Now: no map, no cell service, in a town whose name (ridiculously) I never learn, I pull a Streetcar Named Desire card ask strangers to point my way out. A teenager shrugs. An old man can’t hear me. Finally, an electrician in a truck gives me directions. We repeat his directions to each other three times, and then I roll out, my heart not full of faith, precisely, but enough warmth of optimism. May this new year bring out the generosity of strangers and of ourselves. Thank you all for your kindness and curiosity for reading.

You should keep on painting no matter how difficult it is, because this is all part of experience, and the more experience you have, the better it is… unless it kills you, and then you know you have gone too far.

— Alice Neel

Family Stories.

The cats eye the dog with disdain. The dog considers the cats a potential meal or simple annoyance; we don’t know. The dog sneaks into the kitchen and steals the bowl of chocolate covered stars which horrifies my daughters. In that tussle, the braver cat slinks behind the wood stove and regains his favored position.

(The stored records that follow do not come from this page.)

RhCoAl2 (C2/m)

RhCoAl2 was derived from RhCuAl2 (C2/m; itself made from PtCu by substitution) by replacing Cu by Co.

We optimised the atoms and lattice with plane-wave PBEsol, keeping the symmetry. For comparison we relaxed it with the machine-learned potential PET-OMat-S and r2SCAN.

Computing times, on virtual CPUs of a shared Intel Xeon (Granite Rapids) server
Method | k-points | One run
PBEsol | 15×15×9 | 2.7 min on 4 CPUs
r2SCAN | 15×15×9 | 1.9 min on 6 CPUs
PET-OMat-S | n/a | under 1 s on 1 CPU
One run is the wall time to compute the 4-atom cell from scratch, at fixed geometry with those k-points, plus any analysis of its bands, orbitals and charges, which differs between methods.

The density of states is a broadened average over interpolated bands, and can be 20% or more from the value at the Fermi level itself. Bulk RhCoAl2 was computed with parallel spins. At its relaxed geometry under PBEsol, the lower of two antiparallel starts ends about 15 meV per magnetic atom lower, so the moment, gap and stability given are not the ground state's.

data_RhCoAl2
_symmetry_space_group_name_H-M 'C2/m'
_symmetry_Int_Tables_number 12
_cell_length_a 7.984
_cell_length_b 2.791
_cell_length_c 4.738
_cell_angle_alpha 90
_cell_angle_beta 102.34
_cell_angle_gamma 90
loop_
_atom_site_label
_atom_site_fract_x
_atom_site_fract_y
_atom_site_fract_z
Al1 0.7462 0 0.2395
Co1 0 0 0
Rh1 0 0.5 0.5

Property | Method and value
Formation energy (eV/atom) | PBEsol gives −0.466, PET-OMat-S gives −0.486
Spin moment per atom (μB) | PBEsol gives 0.16, r2SCAN gives 0.33
Volume per atom (Å³) | PBEsol gives 12.89, PET-OMat-S gives 13.35
Bulk modulus (GPa) | PBEsol gives 169, PET-OMat-S gives 152
Density of states at E_F (states/eV per atom) | PBEsol gives 0.77, r2SCAN gives 0.53
Shear modulus (GPa) | PBEsol gives 71, PET-OMat-S gives 63
Debye temperature from elasticity (K) | PBEsol gives 455, PET-OMat-S gives 430

It has no band gap in PBEsol, and the states at the Fermi level are mainly Co d and Rh d.

At 0 K, PBEsol finds no imaginary vibration at the zone centre.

My oldest has no heat in her apartment, worries about her houseplants, has heat and then again has no heat. She texts me before five in the morning, and then my brother and I lie awake and text each other through the bedroom wall. I write, looks rough in Buffalo. I make endless pots of coffee. My brother, the brewery owner, drinks beer. We play Concentration, Chinese Checkers, Wordle.

The bathroom needs painting, and we discuss paint options, how Steam might pair with Orange Juice like our father’s study. The remains could be used in our tiny dining room.

After he’s home, he sends me three photos. In one, my youngest as a tiny girl stands in a borrowed homemade dress with mud smeared to her elbows and daubed on her face. My oldest leans down from an apple tree, sunlight in the leaves over her head. My brother pedals a tricycle. I remember the summer day I took that photo of my youngest. We had stopped by a site where her father was building a house. So much mud, so much pleasure for this child. Years later, I saw that homeowner ice skating with his young daughter. How much I wanted to know if he still lived in that house. How well had it held up for him? Instead, we exchanged chit-chat about the ice, and I never learned his story.

In the dog’s absence, the cats retake their rug and wood stove territory, protagonists in their own cat-language drama.

Composite.

After the death of Ray McNeill, I scavenged a phone number for a woman who roomed in my freshman college dorm and phoned her. We hadn’t seen each other in years. She called me, years ago, after a mutual friend died unexpectedly from heart failure. Our conversation has no real point, no precise question I want answered. We agree we didn’t like each other, years ago, but can’t remember why. What was the contention and why did it matter so much?

Four degrees this morning. I’ve experienced forty below zero, but, good lord, four degrees is not compatible with prolonged human exposure. I carry the stove ashes out and stand for a moment, a few snowflakes drifting down from the darkness, illuminated in my kitchen window’s electric light. Below me in the valley, the scattered lights of the village glow: power still on here. All night, wind threw handfuls of icy snow at our windows. I lay awake listening and reading, my cat curled on my bed, wary of my visiting brother’s dog.

My youngest and I, as the initial rain set in, discovered a rainbow over the village. A fortuitous sign? All depends on how you read that, which way luck will run.